■ Work instructions
Pull every line holding the string "structures" from the records below.

Material provided Block Start

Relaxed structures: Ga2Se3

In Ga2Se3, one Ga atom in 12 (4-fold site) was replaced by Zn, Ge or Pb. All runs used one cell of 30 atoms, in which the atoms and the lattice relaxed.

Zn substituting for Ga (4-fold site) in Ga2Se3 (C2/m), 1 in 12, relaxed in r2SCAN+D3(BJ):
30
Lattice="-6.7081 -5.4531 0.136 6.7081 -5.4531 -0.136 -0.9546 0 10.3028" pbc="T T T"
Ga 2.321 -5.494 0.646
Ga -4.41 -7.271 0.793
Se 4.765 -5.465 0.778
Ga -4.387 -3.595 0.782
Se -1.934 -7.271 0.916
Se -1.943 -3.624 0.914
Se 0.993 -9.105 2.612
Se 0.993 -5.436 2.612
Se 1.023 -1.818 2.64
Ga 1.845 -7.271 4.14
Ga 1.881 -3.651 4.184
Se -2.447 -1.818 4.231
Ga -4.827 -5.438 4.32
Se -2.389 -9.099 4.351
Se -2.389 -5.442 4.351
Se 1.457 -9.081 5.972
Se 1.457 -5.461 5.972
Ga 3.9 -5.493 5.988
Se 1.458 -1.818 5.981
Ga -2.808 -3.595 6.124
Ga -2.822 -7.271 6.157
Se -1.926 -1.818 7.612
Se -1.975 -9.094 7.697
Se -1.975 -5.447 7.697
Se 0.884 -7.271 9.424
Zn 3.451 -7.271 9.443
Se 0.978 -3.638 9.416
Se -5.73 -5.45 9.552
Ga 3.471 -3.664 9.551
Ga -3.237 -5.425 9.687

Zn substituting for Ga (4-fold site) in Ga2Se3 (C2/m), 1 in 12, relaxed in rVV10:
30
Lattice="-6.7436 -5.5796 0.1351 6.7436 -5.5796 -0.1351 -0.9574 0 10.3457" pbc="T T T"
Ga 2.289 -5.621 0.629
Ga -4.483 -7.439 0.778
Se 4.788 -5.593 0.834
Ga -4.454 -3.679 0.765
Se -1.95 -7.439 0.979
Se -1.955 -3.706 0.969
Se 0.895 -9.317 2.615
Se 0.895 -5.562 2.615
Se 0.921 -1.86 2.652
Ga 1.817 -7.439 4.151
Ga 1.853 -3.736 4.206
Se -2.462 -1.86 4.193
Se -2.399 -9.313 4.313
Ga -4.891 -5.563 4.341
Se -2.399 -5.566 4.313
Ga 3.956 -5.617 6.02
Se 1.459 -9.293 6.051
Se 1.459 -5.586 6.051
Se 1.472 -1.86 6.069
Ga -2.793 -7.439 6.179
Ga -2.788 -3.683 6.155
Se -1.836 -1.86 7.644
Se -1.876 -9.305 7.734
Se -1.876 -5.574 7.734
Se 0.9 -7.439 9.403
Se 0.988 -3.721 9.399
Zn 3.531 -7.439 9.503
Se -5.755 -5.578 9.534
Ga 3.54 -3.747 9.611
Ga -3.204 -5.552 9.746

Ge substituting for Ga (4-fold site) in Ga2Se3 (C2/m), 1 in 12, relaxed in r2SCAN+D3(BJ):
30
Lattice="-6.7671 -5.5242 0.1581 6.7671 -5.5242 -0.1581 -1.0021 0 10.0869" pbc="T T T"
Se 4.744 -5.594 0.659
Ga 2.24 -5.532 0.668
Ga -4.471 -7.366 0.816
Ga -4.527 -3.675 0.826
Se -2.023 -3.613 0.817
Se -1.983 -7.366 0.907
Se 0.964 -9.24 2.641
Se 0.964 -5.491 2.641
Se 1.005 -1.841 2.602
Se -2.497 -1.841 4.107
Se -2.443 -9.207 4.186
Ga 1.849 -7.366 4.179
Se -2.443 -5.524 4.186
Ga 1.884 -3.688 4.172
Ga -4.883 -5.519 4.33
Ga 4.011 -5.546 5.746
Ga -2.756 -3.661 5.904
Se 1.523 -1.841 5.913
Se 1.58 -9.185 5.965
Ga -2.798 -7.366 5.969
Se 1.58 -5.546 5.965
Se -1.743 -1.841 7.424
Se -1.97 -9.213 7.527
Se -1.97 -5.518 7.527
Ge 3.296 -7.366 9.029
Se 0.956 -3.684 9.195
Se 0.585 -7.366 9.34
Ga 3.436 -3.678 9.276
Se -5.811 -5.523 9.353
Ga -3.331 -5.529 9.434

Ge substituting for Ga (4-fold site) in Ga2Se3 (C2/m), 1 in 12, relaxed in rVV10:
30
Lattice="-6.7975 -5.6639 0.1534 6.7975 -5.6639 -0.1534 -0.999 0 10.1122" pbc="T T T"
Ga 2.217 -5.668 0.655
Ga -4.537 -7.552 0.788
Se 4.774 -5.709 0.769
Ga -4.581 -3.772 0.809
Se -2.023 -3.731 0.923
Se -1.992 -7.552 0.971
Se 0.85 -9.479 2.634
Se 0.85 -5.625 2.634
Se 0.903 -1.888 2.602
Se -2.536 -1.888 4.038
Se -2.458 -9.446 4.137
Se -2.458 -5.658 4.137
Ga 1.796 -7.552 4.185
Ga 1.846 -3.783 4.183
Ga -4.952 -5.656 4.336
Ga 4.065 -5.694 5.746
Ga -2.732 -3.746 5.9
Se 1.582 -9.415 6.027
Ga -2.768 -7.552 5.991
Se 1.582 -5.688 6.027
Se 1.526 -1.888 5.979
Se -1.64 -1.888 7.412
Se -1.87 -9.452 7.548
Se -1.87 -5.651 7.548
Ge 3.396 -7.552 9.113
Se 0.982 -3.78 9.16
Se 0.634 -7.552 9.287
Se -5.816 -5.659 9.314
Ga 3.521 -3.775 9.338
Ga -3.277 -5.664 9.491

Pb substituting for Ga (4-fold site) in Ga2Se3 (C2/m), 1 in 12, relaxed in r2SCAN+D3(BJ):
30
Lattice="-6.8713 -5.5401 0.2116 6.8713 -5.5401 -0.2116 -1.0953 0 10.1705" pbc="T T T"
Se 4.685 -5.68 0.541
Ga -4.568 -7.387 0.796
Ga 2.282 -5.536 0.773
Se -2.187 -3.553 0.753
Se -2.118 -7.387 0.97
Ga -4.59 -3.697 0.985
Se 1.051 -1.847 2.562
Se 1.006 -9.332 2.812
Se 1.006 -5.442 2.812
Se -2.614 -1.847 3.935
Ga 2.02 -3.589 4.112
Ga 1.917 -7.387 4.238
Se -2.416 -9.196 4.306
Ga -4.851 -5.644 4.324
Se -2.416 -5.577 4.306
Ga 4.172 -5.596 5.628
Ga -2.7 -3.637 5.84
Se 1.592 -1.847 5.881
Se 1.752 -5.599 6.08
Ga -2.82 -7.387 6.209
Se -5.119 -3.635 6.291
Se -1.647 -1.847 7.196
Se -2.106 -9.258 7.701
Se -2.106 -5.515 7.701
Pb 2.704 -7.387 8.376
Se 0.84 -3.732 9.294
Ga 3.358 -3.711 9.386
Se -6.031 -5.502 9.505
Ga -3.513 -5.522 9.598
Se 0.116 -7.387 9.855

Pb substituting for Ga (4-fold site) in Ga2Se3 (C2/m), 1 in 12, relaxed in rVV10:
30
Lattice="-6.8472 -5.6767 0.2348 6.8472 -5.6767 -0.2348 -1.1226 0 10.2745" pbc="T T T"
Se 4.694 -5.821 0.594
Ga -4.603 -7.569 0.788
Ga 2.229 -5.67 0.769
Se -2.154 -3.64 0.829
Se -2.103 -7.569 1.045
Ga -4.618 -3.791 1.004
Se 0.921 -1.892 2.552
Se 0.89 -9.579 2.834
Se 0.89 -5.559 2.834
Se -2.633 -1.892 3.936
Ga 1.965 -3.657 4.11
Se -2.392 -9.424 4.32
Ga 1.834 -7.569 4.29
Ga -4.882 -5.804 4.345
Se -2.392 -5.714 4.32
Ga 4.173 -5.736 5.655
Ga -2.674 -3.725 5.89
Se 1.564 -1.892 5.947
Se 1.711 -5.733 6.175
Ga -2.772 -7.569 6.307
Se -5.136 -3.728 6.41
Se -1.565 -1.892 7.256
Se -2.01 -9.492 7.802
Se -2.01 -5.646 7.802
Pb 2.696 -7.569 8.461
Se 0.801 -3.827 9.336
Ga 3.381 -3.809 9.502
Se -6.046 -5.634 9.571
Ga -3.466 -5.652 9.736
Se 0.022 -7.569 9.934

Material provided Block End
Material provided Block Start

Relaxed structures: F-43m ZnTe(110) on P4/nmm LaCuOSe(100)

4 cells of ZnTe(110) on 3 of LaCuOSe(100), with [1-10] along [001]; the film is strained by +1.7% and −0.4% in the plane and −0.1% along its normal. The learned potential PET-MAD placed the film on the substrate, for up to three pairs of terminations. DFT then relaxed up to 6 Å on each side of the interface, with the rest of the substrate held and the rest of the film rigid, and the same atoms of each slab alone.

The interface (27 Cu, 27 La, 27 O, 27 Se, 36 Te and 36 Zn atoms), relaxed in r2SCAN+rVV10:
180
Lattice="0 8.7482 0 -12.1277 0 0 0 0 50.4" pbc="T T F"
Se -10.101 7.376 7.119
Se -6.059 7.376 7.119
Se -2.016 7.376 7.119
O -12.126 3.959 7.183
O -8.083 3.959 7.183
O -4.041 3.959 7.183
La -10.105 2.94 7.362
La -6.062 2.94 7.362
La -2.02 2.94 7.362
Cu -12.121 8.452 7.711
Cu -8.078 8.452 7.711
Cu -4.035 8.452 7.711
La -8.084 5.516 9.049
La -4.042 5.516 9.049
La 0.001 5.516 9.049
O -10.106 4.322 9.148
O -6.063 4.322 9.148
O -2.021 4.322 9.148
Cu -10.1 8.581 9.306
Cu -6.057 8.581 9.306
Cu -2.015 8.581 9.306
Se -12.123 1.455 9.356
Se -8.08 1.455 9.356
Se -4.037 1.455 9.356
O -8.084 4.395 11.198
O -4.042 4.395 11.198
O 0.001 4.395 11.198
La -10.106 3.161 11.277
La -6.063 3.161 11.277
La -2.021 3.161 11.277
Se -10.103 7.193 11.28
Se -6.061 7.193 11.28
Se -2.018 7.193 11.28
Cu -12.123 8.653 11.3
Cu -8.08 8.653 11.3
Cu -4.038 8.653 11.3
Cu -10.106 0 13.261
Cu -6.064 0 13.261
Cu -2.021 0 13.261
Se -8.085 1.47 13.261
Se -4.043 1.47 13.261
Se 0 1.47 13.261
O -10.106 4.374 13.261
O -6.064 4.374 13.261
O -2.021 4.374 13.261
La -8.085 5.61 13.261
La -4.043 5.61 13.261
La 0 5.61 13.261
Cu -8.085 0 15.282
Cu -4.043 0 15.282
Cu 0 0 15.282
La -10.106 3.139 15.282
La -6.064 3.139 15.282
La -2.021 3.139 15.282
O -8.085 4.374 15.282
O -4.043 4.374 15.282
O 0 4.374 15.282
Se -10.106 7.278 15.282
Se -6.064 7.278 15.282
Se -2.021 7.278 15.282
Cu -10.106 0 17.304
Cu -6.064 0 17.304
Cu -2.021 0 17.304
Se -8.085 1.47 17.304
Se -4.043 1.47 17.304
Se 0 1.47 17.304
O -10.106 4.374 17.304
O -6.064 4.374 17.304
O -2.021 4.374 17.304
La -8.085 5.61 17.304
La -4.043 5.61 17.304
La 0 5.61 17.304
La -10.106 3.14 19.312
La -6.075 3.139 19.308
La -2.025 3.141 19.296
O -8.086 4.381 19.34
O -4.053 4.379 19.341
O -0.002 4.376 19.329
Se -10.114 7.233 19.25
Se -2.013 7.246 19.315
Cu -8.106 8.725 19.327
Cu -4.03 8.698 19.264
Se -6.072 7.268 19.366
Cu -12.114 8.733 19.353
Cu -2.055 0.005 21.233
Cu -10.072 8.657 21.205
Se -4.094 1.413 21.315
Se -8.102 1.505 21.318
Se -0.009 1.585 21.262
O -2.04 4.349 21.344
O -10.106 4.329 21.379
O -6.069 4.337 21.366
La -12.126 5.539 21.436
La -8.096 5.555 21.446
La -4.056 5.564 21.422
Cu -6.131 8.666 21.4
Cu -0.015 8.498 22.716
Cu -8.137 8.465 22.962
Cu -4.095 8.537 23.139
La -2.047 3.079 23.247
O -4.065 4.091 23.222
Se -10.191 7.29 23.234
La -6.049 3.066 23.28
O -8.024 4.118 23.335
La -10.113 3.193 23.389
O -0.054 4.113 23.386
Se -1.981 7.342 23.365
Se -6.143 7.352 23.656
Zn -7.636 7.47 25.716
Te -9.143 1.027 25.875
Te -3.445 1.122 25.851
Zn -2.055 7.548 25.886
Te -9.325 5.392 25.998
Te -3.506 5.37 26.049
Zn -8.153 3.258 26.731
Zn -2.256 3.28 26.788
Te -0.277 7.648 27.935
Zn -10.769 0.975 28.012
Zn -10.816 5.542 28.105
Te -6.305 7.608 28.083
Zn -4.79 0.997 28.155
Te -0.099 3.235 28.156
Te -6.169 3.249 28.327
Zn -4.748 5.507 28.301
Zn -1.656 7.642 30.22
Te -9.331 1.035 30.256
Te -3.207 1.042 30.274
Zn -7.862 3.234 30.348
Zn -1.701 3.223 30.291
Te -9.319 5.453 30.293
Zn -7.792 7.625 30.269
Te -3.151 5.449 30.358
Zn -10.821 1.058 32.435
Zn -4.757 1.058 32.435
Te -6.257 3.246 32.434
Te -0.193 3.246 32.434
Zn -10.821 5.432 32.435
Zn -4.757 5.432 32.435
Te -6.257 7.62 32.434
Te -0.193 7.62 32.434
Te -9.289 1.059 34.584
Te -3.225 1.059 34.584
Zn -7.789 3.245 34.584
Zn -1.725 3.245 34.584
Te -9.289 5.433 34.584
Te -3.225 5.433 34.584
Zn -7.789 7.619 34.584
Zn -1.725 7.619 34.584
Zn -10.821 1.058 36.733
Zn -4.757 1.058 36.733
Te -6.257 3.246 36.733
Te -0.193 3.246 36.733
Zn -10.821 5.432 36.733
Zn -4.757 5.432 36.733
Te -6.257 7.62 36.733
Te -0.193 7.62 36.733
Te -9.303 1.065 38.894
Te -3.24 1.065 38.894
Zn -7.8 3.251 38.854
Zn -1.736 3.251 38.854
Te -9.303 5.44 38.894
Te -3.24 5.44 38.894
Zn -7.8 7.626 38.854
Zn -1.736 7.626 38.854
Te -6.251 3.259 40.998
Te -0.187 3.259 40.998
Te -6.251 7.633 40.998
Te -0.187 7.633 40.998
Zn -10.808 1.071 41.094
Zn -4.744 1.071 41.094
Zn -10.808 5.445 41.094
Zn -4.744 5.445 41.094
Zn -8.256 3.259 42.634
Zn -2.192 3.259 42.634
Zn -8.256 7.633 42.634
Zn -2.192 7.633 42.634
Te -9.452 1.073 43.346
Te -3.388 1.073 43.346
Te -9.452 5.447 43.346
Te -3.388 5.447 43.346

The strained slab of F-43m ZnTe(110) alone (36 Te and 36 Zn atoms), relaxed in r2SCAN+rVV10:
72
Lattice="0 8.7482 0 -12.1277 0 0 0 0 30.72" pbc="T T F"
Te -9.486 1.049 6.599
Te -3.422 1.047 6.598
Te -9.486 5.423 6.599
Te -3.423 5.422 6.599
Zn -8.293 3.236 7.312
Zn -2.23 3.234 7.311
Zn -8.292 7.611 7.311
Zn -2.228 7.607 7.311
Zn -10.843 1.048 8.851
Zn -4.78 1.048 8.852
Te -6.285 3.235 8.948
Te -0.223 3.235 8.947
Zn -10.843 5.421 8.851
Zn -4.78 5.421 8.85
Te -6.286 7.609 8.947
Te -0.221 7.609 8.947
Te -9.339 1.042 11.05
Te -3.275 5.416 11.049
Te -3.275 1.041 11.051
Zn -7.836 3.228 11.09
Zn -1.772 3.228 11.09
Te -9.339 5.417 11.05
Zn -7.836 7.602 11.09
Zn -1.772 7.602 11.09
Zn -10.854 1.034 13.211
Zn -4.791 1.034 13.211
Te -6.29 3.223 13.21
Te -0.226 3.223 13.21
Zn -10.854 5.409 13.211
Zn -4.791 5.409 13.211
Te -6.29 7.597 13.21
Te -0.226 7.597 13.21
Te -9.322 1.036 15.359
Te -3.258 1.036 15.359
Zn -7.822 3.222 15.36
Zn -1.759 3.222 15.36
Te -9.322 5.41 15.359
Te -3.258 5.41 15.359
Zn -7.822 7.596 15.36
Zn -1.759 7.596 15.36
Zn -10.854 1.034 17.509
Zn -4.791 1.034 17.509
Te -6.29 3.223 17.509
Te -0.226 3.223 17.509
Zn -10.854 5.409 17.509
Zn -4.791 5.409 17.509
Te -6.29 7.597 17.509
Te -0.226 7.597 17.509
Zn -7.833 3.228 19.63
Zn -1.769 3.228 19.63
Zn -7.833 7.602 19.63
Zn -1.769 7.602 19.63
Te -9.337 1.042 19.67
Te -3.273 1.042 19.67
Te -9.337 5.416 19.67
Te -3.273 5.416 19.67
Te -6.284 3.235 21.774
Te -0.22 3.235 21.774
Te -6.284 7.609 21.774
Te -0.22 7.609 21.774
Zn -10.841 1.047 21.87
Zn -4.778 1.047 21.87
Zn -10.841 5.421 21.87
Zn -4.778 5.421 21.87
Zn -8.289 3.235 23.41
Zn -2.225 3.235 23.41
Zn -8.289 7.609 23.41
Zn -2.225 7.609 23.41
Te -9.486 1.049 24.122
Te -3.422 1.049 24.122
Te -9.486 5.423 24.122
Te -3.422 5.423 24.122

Material provided Block End

■ Answer section
Relaxed structures: Ga2Se3
Relaxed structures: F-43m ZnTe(110) on P4/nmm LaCuOSe(100)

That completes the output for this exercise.